When what you know gets in the way of writing

Like a lot of writers I have a pretty varied set of life experiences. This is great because it give me a deep well of experience to draw from, lots of things I can write about and at least have a clue about, without even delving into research mode. Of course research happens too… but that’s another post.

There can be a problem with that experience though.

Some of my background is growing up among hippies. That means I had a lot of exposure to some of the basics of living off the land, I had lots of time living in tents, and I knew what it was like to be really, really, really poor. Making do with what was on hand became an art.

As I got a bit older I became interested in back to the land stuff on my own, spending time learning things like how to make a rocket stove, or a primitive bow, or adobe bricks.

I also spent a lot of time learning martial arts. Just a personal interest. I have a number of years of experience in a number of different styles. I know what it feels like to hit someone, and to get hit.

All of this is useful. When my character Jasper from my novel A Long Walk has to survive, when he has to make fire for instance, I know what that entails. The problem is that I want to include all the details. I want to explain that he is using a fire bow, with cordage he stripped from the paracord bracelet he wears, and that he is lubricating the pressure plate with ear wax, so that it doesn’t build up too much heat, or the specific types of wood he is using for the spindle, for the burn plate, etc. I want to explain the makeup of the tinder bundle, which means I have to explain what a pressure plate is, what a spindle is, what a tinder bundle is, etc.

Nobody, I mean nobody, wants to read that book. Some survivalists might have a moment of “Oh cool, he actually knows something about this” but then they will get bored, because they already know all that. The people who don’t know it will be bored because they are reading for the story, and this knowledge does nothing for the story.

This is the stuff I cut most frequently. Almost none of it makes it into the final draft. I might take an in depth explanation of how a bus was set up with a rocket stove mass heater, and end up saying “The bus was warmed by a wood stove”.

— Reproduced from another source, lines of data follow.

{"formula": "hexagonal ScVB4", "sg": "P6/mmm, no. 191", "xc": "r2SCAN", "width of hyperbolic range [eV]": 0.00, "mean interband ε2 from 800 to 2500 nm": 35}
{"formula": "orthorhombic Ba2Pt5Au5", "sg": "Pmmm, no. 47", "xc": "r2SCAN", "width of hyperbolic range [eV]": 0.00, "mean interband ε2 from 800 to 2500 nm": 21}
{"formula": "tetragonal Pd4Zn3Si", "sg": "I4/mmm, no. 139", "xc": "r2SCAN", "width of hyperbolic range [eV]": 0.00, "mean interband ε2 from 800 to 2500 nm": 21}
{"formula": "tetragonal MgRu2Ge2", "sg": "P4/mbm, no. 127", "xc": "r2SCAN", "width of hyperbolic range [eV]": 0.00, "mean interband ε2 from 800 to 2500 nm": 27}
{"formula": "orthorhombic Ca2Pt4Al3", "sg": "Cmce, no. 64", "xc": "r2SCAN", "width of hyperbolic range [eV]": 0.00, "mean interband ε2 from 800 to 2500 nm": 50}
{"formula": "tetragonal Sc5Cu4Au", "sg": "P4/mmm, no. 123", "xc": "r2SCAN", "width of hyperbolic range [eV]": 0.00, "mean interband ε2 from 800 to 2500 nm": 22}
{"formula": "monoclinic Hf2Pd5Pt5", "sg": "C2/m, no. 12", "xc": "r2SCAN", "width of hyperbolic range [eV]": 0.00, "mean interband ε2 from 800 to 2500 nm": 45}
{"formula": "tetragonal Ni7SnP2", "sg": "I4/mmm, no. 139", "xc": "r2SCAN", "width of hyperbolic range [eV]": 0.00, "mean interband ε2 from 800 to 2500 nm": 39}
{"formula": "rhombohedral LaMgAg2", "sg": "R-3m, no. 166", "xc": "r2SCAN", "width of hyperbolic range [eV]": 0.00, "mean interband ε2 from 800 to 2500 nm": 22}
{"formula": "Sr2InBi4", "sg": "P-4m2", "xc": "r2SCAN+rVV10", "width of hyperbolic range [eV]": 0.92, "mean interband ε2 from 800 to 2500 nm": 9.2}
{"formula": "beta-ThSi2", "xc": "r2SCAN", "width of hyperbolic range [eV]": 0.00, "mean interband ε2 from 800 to 2500 nm": 65}
{"formula": "orthorhombic MgNiAl4", "sg": "Cmcm, no. 63", "xc": "r2SCAN", "width of hyperbolic range [eV]": 0.00, "mean interband ε2 from 800 to 2500 nm": 55}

So, was the original version a waste? No. Nobody but me may care about the specifics of the wood stove on the bus, but to me at least I know that the type of wood stove would work in the location I have sketched out, that the fuel supplies would be adequate, so that there is a reason for the characters to be able to use it, etc. In the end that detail means that my narrative makes sense, even if I’m the only one who has all the details (I do the same thing with characters).